Legacy API calls in Spark
jmccartin
Registered Posts: 19 ✭✭✭✭
In dataiku's default pyspark recipes, dataiku.spark's get_dataframe takes a sqlContext to return a spark dataframe. This has been a legacy call to the API since Spark 2.0, as the entry point for SQL operations is now via the SparkSession, which has a few subtle, but important differences. While one can create a SparkSession manually, it doesn't appear to work with dataiku's dataframe API.

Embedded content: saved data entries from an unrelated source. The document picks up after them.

{"compound": "RuAs", "space_group": "Pnma", "system": "(001) surface, 9.5 Å film", "method": "DFT (r2SCAN)", "mean density of states in a window of roughly ±0.2 eV centred on EF [states/eV per atom]": 0.662}
{"compound": "TaNb4N5", "space_group": "P-6m2", "system": "C substituting for N (site 3 of 3), 5% C", "method": "DFT (PBEsol)", "mean density of states in a window of roughly ±0.4 eV centred on EF [states/eV per atom]": 0.214}
{"compound": "Co", "space_group": "Fm-3m", "system": "(111) surface, 15.9 Å film", "method": "DFT (PBE)", "remark": "doubtful", "mean density of states in a window of roughly ±0.2 eV centred on EF [states/eV per atom]": 2.465}
{"compound": "Heusler MnNi2Sb", "system": "(110) surface, 4.2 Å film", "method": "DFT (LDA)", "magnetic moment per atom [Bohr magnetons per atom]": 1.2}
{"compound": "monoclinic SrLa2P2Cl2", "space_group": "Cc", "system": "neutral Vac_La (site 2 of 2), 28-atom cell", "method": "hybrid DFT (HSE06)", "theoretical largest energy gap near the Fermi level [eV]": 1.069, "theoretical HOMO-LUMO gap [eV]": 0.389, "total spin magnetic moment of the cell [Bohr magnetons]": 1, "maximum local spin moment [Bohr magnetons]": 0.108}
{"compound": "tetragonal ThBi2", "space_group": "P4/nmm", "system": "(100) surface, 9.0 Å film", "method": "DFT (PBEsol)", "E_surf [J m⁻²]": 1.0}
{"compound": "orthorhombic Ag5AuInSn", "space_group": "I212121", "method": "DFT (PBEsol)", "average volume per atom [Å^3/atom]": 18}
{"compound": "LiCrSSe", "space_group": "R3m", "system": "neutral Li interstitial, 28-atom cell", "method": "DFT (r2SCAN)", "total spin magnetic moment of the cell [Bohr magnetons]": 22, "maximum local spin moment [Bohr magnetons]": 3.206}
{"compound": "trigonal Al5GaP3As3", "space_group": "P31m", "method": "DFT (PBE)", "average electron effective mass [mₑ]": 0.35}
{"compound": "TlI", "system": "slab model of the (110) surface, about 15 Å thick, with In for the outermost Tl", "method": "HSE06@PBE", "theoretical min. direct gap [eV]": 1.846}
{"compound": "sinoite (Si2N2O)", "system": "(010) surface, 11.0 Å film", "method": "SevenNet-l3i5 (machine-learned potential)", "E_surf [J m⁻²]": 2.1}
{"compound": "orthorhombic Ge2N2O", "space_group": "Cmc21", "method": "DFT (LDA)", "ω_max(Γ) of the simulation cell [cm-1]": 906.3}
{"compound": "B3 AlSb", "method": "HSE06@PBE", "theoretical electronic band gap [eV]": 1.7, "lab value": "band gap 1.6 eV (zincblende, 0 K)"}
{"compound": "trigonal CoAg3Al6", "space_group": "P3m1", "system": "Ge_Al (next to 1 Co), 1 in 18", "method": "DFT (PBE)", "mean density of states in a window of roughly ±0.4 eV centred on EF [states/eV per atom]": 0.289}
{"compound": "InGaSSe", "space_group": "R3m", "system": "sheet, 1 layer", "method": "PBE+D3", "theoretical electronic band gap [eV]": 1.4}
{"compound": "diamond-cubic Ge", "space_group": "Fd-3m", "system": "(311) surface, 8.7 Å film, hydrogen-capped", "method": "PET-OMat-S (machine-learned potential)", "excess energy per unit surface area vs. the bulk and free H2 molecules [J m⁻²]": 0.390}
{"compound": "orthorhombic Ga2AlSbAs2", "space_group": "Imm2", "system": "(010) surface, 8.3 Å film", "method": "DFT (PBEsol)", "E_surf [J m⁻²]": 0.6}
{"compound": "monoclinic Sc3InGa2N6", "space_group": "P2/m", "method": "DFT (PBEsol)", "theoretical density [g cm⁻³]": 6.014, "average distance from each atom to its closest neighbor [angstrom]": 2.189, "unit-cell edge length a [angstrom]": 5.380, "lattice parameter b [angstrom]": 3.151, "unit-cell edge length c [angstrom]": 7.707, "β angle of the conventional unit cell [degrees]": 90.77}
{"compound": "tetragonal CoPtAl2", "space_group": "P4/mmm", "system": "Ag_Pt, 1 in 8", "method": "DFT (r2SCAN)", "mean density of states in a window of roughly ±0.4 eV centred on EF [states/eV per atom]": 0.268, "spin polarization around the Fermi energy [%]": 18.34, "total spin magnetic moment of the cell [Bohr magnetons]": 7.189, "maximum local spin moment [Bohr magnetons]": 1.087}
{"compound": "wulfenite (PbMoO4)", "method": "HSE06@PBE", "theoretical electronic band gap [eV]": 4.2}
{"compound": "monoclinic Zn3Al2N4", "space_group": "C2/c", "method": "DFT (r2SCAN)", "theoretical density [g cm⁻³]": 4.088, "average distance from each atom to its closest neighbor [angstrom]": 1.867, "unit-cell edge length a [angstrom]": 14.06, "lattice parameter b [angstrom]": 6.417, "unit-cell edge length c [angstrom]": 5.606, "β angle of the conventional unit cell [degrees]": 100.5}
{"compound": "In2Ga3As5", "space_group": "Cm", "system": "neutral Cu interstitial, 30-atom cell, from the pure elements", "method": "revPBE", "remark": "doubtful: it includes the strain energy of another functional's geometry", "E_f [eV]": 1.3}
{"compound": "monoclinic In4AlGaP4As2", "space_group": "P2", "system": "Si_As, 1 in 4", "method": "DFT (PBEsol)", "substitution energy [eV]": 1.4}
{"compound": "tetragonal Mg2AsH", "space_group": "P4/mmm", "system": "neutral H_i, 32-atom cell", "method": "DFT (PBEsol)", "remark": "doubtful", "mean density of states in a window of roughly ±0.4 eV centred on EF [states/eV per atom]": 0.131}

Please see here for specifics: https://spark.apache.org/docs/2.3.2/api/python/pyspark.sql.html#pyspark.sql.SQLContext
Please see here for specifics: https://spark.apache.org/docs/2.3.2/api/python/pyspark.sql.html#pyspark.sql.SQLContext
Answers
-
Hi,
It is indeed a deliberate choice, as a lot of people still use Spark 1.6 (still the default version in some widely-used Hadoop distributions). This way, the recipes you write for one Spark version still work if you switch (via project export, automation node or if your recipe is in a plugin or code sample) to another Dataiku instance that has a different Spark version.
Is there something specific that you can't do with the SQL Context / Spark Context and for which you'd need the Spark Session? -
That's a valid answer that I did not consider (those poor folks still on 1.6!). It's not a major problem, but IRC there are some ways of operating with SQL/Hive tables that will not be future compatible when going through the sqlContext (it will eventually be deprecated).